Well, if a guy’s gotta go...
Maybe the sets were Hollywood, but the beautiful cinematography films
1964 New York City. Oooh, that black and white is as clean and a sharp as an Autumn day. I recognized a couple of New York sights...the main one being the promenade of Brooklyn Heights. I recognized the entrance they went through and the little lip of the promenade they were standing on. I squealed when I heard the rent for his little East River garret was
$60.00. I would kill for that apartment in Brooklyn Heights. The rent now in that very same spot, is probably a good $3,500. And
that would be on the cheap side. The music is by Max Steiner...big and bombastic!! It presents itself and every situation it underscores. (Korngold ain’t got nuthin’ on him!) The movie is peopled with a great supporting class and character types, including: John Dehner, Lee Bowman (
finally I like him in something), Eva Gabor, Mildred Dunnock, Don Porter, Werner Klemperer, Edward Andrews and the great Mary Astor as sharks, vamps, butterflies, bimboes and career girls and grande dames.

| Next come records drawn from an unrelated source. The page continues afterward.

First-principles data

Calculations on Cd8SeTe7 (Pmm2, #25) (keeping the Hg8SeTe7 lattice) with HISS yield a theoretical band gap of 1.78 eV.

With r2SCAN, we obtain for HgPbSe (mercury lead selenide) (P3m1, #156) a volume of 31.1 Å³ per atom.

With MS-PBEl, we obtain for Sc6RuTe2 (scandium ruthenium telluride) (P-62m, #189) (-1.5% axial strain in the [1-100] direction) (remark: doubtful: the cells may differ in a second way, such as a distortion that only some of them made, so their differences needn't come from the stated change) a density of states within about 0.2 eV of the Fermi level of 0.916 states/eV per atom.

Calculations on EuLi4P3 (europium lithium phosphide) (P4/mmm, #123) with r2SCAN yield a density of states within about 0.2 eV of the Fermi level of 0.364 states/eV per atom, a spin polarisation near the Fermi level of 22.10 %, a shear modulus (Hill average) of 38.67 GPa, a Young's modulus (Hill average) of 90.59 GPa, an elastic constant C11 of 104.3 GPa and an elastic constant C12 of 26.26 GPa.

With PBEsol, we obtain for Gd2Cu2S5 (gadolinium copper sulfide) (P42/m, #84) a net magnetic moment of 1.53 μB per atom.

With PBEsol+DMFT, we obtain for RbCrTeO6 (P312, #149) (under 10 GPa pressure) a theoretical band gap of 0.00 eV.

Calculations on the Ti-Zn-In compound TiZnIn (P63/mmc, #194) with LDA yield a density of states within about 0.2 eV of the Fermi level of 0.526 states/eV per atom.

Calculations on La4PdPt3Si4 (C2) (+1% biaxial strain in the (001) plane) with r2SCAN yield a volume of 22.5 Å³ per atom.

Calculations on Rb3ClBr2 (P-3m1, #164) with MACE-MPA-0+D3(BJ) (machine-learned potential) yield an elastic constant C44 of 11.95 GPa, a Poisson's ratio (Hill average) of 0.298, a longitudinal speed of sound in a polycrystal of 2.667 km/s, a transverse speed of sound in a polycrystal of 1.430 km/s and an elastic Debye temperature of 140.9 K.

Calculations on beta-U2N3 with PET-OMat-S (machine-learned potential) yield a lowest optical phonon at the zone centre (negative if imaginary) of 102.8 cm⁻¹.

Calculations on TiHfCN (R3m) with PBEsol+DMFT yield a largest lasting moment of a d shell in the paramagnet of 0.087 μB, a largest instantaneous moment of a d shell of 1.478 μB and a mass enhancement of the quasiparticles of 1.097.

With r2SCAN+D3(BJ), we obtain for C12H12Se4 (C2/m) (at 4.5 GPa) a theoretical band gap of 1.45 eV.

Calculations on Na2MgCl2Br2 (Cmmm, #65) with SevenNet-0+D3(BJ) (machine-learned potential) yield a volume of 24.8 Å³ per atom.

Calculations on AlNbF8 (Amm2) with PBEsol (remark: without LO-TO splitting) yield a highest zone-center phonon frequency of 864 cm⁻¹.

Calculations on TiNbAlC (P-6m2) with PBEsol yield a density of states within about 0.4 eV of the Fermi level of 0.365 states/eV per atom and an energy relative to the P-3m1 order with 0% unlike pairs of 3.040 meV/atom.

Calculations on Cd2Mg4S3Se3 (P3m1, #156) with PBEsol (remark: without LO-TO splitting) yield a highest zone-center phonon frequency of 373 cm⁻¹.

Calculations on the Zr-Pd compound ZrPd8 (I4/mmm, #139) with GFN1-xTB (tight binding) yield a shear modulus (Hill average) of 38.15 GPa, a Young's modulus (Hill average) of 104.7 GPa, an elastic constant C11 of 204.0 GPa, an elastic constant C12 of 87.57 GPa, an elastic constant C13 of 117.4 GPa and an elastic constant C33 of 172.0 GPa.

With rVV10, we obtain for C5OsSe5 (C2/c, #15) a mean electron effective mass of 1.79 electron masses.

With r2SCAN, we obtain for LiAgAl2Sn2Se8 (Imm2, #44) (+1% axial strain in the [001] direction) an onset of strong absorption (10 per μm) of 2.586 eV, a reflectance at 589 nm of 25.30 %, a refractive index at 589 nm of 2.982, an extinction coefficient at 589 nm of 0.335, a refractive index at 193 nm of 1.939 and an extinction coefficient at 193 nm of 2.296.

With r2SCAN, we obtain for Ge2SnTe4 (C2/m, #12) (-2.4% biaxial strain parallel to (001)) a volume of 29.7 Å³ per atom.

Calculations on 2H delafossite CuCrO2 (90° magnetic spiral) with PBEsol yield a mean distance to the nearest neighbour of 1.870 Å.

Calculations on the Zn-Pd-Ag compound ZnPd2Ag (Fm-3m, #225) (keeping the MgPd2Ag lattice) with r2SCAN yield a density of states within about 0.2 eV of the Fermi level of 0.205 states/eV per atom and a mean Fermi velocity of 9.077 10⁵ m/s.

With PBEsol, we obtain for CsSrBi (P4/nmm) (at 1 GPa) a mean electron effective mass of 0.17 electron masses.

In experiments on unstrained AgInSe2 (chalcopyrite, I-42d), the band gap is 1.24 eV (direct). With HSE06, we obtain for chalcopyrite AgInSe2 (+2.4% axial strain in the [001] direction) a theoretical band gap of 0.99 eV.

What is Youngblood up against? Love at first sight and lust at first sight. A typical choice and friendly nemeses in films. Genevieve Page has a great voice, like Hildegarde. She’s got a glamorous wardrobe and wears it damn well. She knows the right people and can help his career. But she’s also saddled with a husband and three kids: two little girls curtsying like twin fairies in "Godzilla" (or is that "Mothra"?) and a sickly son who looks like he won’t survive a rousing game of stickball on the streets of Sutton Place, much less the military school he’s being sent to. (Hollywood Child Actors! Bah! There oughta be a law. Nothing real like young Desmond Tester in “Sabotage”). Page’s husband is played by sad-sack, second-stringer, Kent Smith. Just seeing him is such a short hand. You
know he’s not making Page happy. She’s a girl with baggage and no guy wants that.

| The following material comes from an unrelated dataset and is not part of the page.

Computed values

## hydrolysis of the Si–H bond of the silicon cluster model SiH(SiH3)2-H in water, 4 further explicit waters, in pure water, associative path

Then there’s Pleshette with her blazing eyes and dark beauty. She looks very sultry here in a good clean way. She’s a career girl. Smart. Knows the ropes. She gets a ringing endorsement from Youngblood’s mother (played by Elizabeth Taylor's "BUTTERFIELD 8" mother Mildred Dunnock) when she tells Pleshette:
“You seem too pretty to have so much brains.” HA! And Pleshette’s character went to Stanford. What a waste, ey Mom? Pleshette can help Youngblood with his career. More accurately, she can help him become a better writer. Oh she
wants him alright. We see this the very first time she sees him. But she hangs back a bit. Darn it...if
only Youngblood would make the first move like a fella’s supposed to. Why won't he step up to the plate? ('Cuz Page already has him by the bat). Pleshette's boss waits in the wings to scoop her up. He’s very kind and very handsome (played by Mark Miller of “Please Don’t Eat the Daisies” fame and the handsomest tv father of the 60’s). But she's a career girl:
"I'm proud of the help I can give a fine writer, but my life is my own!!" Yet still...it’s Youngblood that makes Suzanne’s typewriter go pitter patter. She tells him
“My emotions are becoming a little too obvious. I can’t continue to work with you. Night after night.” Reasonable. Sensible. Quietly sexy. A big come-on.

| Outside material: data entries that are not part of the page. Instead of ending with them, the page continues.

DFT results

Q: What does DFT (PBEsol) give for MgHf2O5 (Cmcm) (+1% biaxial strain in the (010) plane)?
A: The longest Hf bond length in the first coordination shell is 2.221 Å and the out-of-plane strain ε_⊥ for the (010) orientation is -0.790 %.

Task: estimate the r2SCAN meta-GGA result for Li2O (Fm-3m) (at a pressure of 16 GPa).
Answer: average volume per atom 7 Å^3/atom
Experimentally, Li2O (Fm-3m) at ambient pressure has a volume of 8.22 Å³/atom (diffraction).

Task: estimate the MACE-MPA-0 (machine-learned potential) result for Hf2CGe (Imm2).
Answer: VRH shear modulus G 56.33 GPa, Young's modulus E in the Hill approximation 139.5 GPa, Poisson's ratio (Hill) 0.239, longitudinal sound speed in the polycrystalline material 3.669 km s⁻¹, S-wave velocity of the polycrystalline material 2.150 km s⁻¹ and Debye temperature (elastic) 287.5 K

Task: estimate the non-SCC DFTB (tight binding) result for fluorite-type SiO2 (Fm-3m).
Answer: structural energy difference relative to the P1 form 1569 meV per atom

Q: What does DFT-LDA give for In3Sb2As (P3m1)?
A: The average volume per atom is 31 Å^3/atom.

Q: What does DFT (PBEsol) give for B6N5P (Cm) (ε_biax = +2% in the (010) plane)?
A: The strain-induced change in total energy is 13.23 meV per atom and the average in-plane normal stress (+ tensile, − compressive) is 15.40 GPa.

Task: estimate the PET-OMat-S (machine-learned potential) result for SnSi3 (P-4m2) (ε_biax = -1.5% in the (001) plane).
Answer: lowest zone-center optical phonon frequency (negative if imaginary) 95.70 cm⁻¹

Q: What does HSE06 hybrid DFT give for WMoSe4 (P-6m2)?
A: The computed band gap is 1.4 eV.
Experimentally, Mo0.5W0.5Se2 (monolayer, P63/mmc) has an optical gap of 1.57 eV (monolayer, 300 K, photoluminescence).

Task: estimate the r2SCAN meta-GGA result for La2LuScO6 (Pm).
Answer: m_e* 0.70 m_e

Task: estimate the DFT (PBEsol) result for BaSrTi2O6 (P4mm) (ε_biax = -1.5% in the (001) plane).
Answer: strain-induced change in total energy 5.769 meV per atom and average in-plane normal stress (+ tensile, − compressive) -4.930 GPa

Q: What does DFT (PBEsol) give for an atomically thin sheet of GaTe (in-plane strain: +2%, biaxial)?
A: The EA is 3.9 eV.

Task: estimate the MS2 result for Sc2In2BN5 (Cm).
Answer: computed band gap 0.9 eV

Task: estimate the r2SCAN meta-GGA result for Sn4Ge3 (C2/m).
Answer: computed band gap 0.0 eV

Q: What does DFT-LDA give for Si6C5Ge (P31m)?
A: The computed E_g^dir is 1.457 eV.

Task: estimate the DFT (PBEsol) result for KCdAs (P4/nmm).
Answer: theoretical density 4.656 g/cm³, mean nearest-neighbour distance 2.989 Å, lattice parameter along the a axis 4.521 Å, lattice parameter c 7.903 Å and average distance from the Cd site to its 4 nearest neighbors 2.792 Å

Task: estimate the PW91 result for Pb4SnTe5 (C2/m) (remark: doubtful).
Answer: harmonic mean of the directional hole effective masses 0.087 m_e

Task: estimate the r2SCAN meta-GGA result for delta-WN (P-6m2) (ε_biax = -3% in the (0001) plane).
Answer: average volume per atom 10 Å^3/atom
Experimentally, unstrained WN (P-6m2) has a volume of 10.23 Å³/atom (diffraction).

Q: What does DFT (PBEsol) give for K3BiO3 (P213) (ε_biax = -2.25% in the (111) plane)?
A: The strain-induced change in total energy is 2.622 meV per atom and the average in-plane normal stress (+ tensile, − compressive) is -0.832 GPa.

Task: estimate the r2SCAN meta-GGA result for LiLu4FeO8 (Cmmm).
Answer: largest local magnetic moment (spin contribution) 4.040 Bohr magnetons

Task: estimate the DFT (PBEsol) result for PbGe (P63mc) (ε_biax = +1.5% in the (11-20) plane).
Answer: average DOS within approximately ±0.2 eV of the Fermi level 0.187 states/eV per atom, mean Fermi velocity ⟨v_F⟩ 4.847 10⁵ m/s, strain-induced change in total energy 3.593 meV per atom and average in-plane normal stress (+ tensile, − compressive) 1.206 GPa

Q: What does PBE+D3(BJ) give for Bi2Sb2S3Se3 (R3m) (at 1 GPa)?
A: The (V − V_0)/V_0 is -2.451 %.

Q: What does DFT (PBE) give for LuHgSn (F-43m) (on the lattice of LuAuSn)?
A: The average DOS within approximately ±0.2 eV of the Fermi level is 0.583 states/eV per atom and the mean Fermi velocity ⟨v_F⟩ is 6.184 10⁵ m/s.

Q: What does PBE+D3(BJ) give for La3Ge7 (Cmmm)?
A: The average DOS within approximately ±0.2 eV of the Fermi level is 0.496 states/eV per atom.

Q: What does DFT (PBE) give for TbCo2Si (Pnma)?
A: The E_form is -0.5 eV per atom.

Being a red-blooded American male, there’s no doubt which moth Youngblood’s attracted to. He picks the gal with the baggage. Well...I hope it's at least Louis Vuitton.
Much swirls around the “hawke” in this movie. Feted by the hoi polloi, dropped by a publisher, breach of contract, suicide, pneumonia, lawsuits, being catnip to women, Pulitzer nominations...and his mother entering his room without knocking. Whew!! It’s a never ending series of events, Steiner musical cues and sophisticated 60's Mad Men banter in "Youngblood Hawke." And I ate it up hook, line and sinker!!! Franciscus did a good job as the lead. He emoted convincingly, is born to a tuxedo, and can dive into a pool as good as Greg Lougainis.
I think I'll relive some of the movie by going down to Brooklyn Heights on this cloudy 21st century New York day...and walk the Brooklyn Promenade. I’ll look for the ghosts of James Franciscus and Suzanne Pleshette...and maybe show you some pictures of what the promenade looks like today.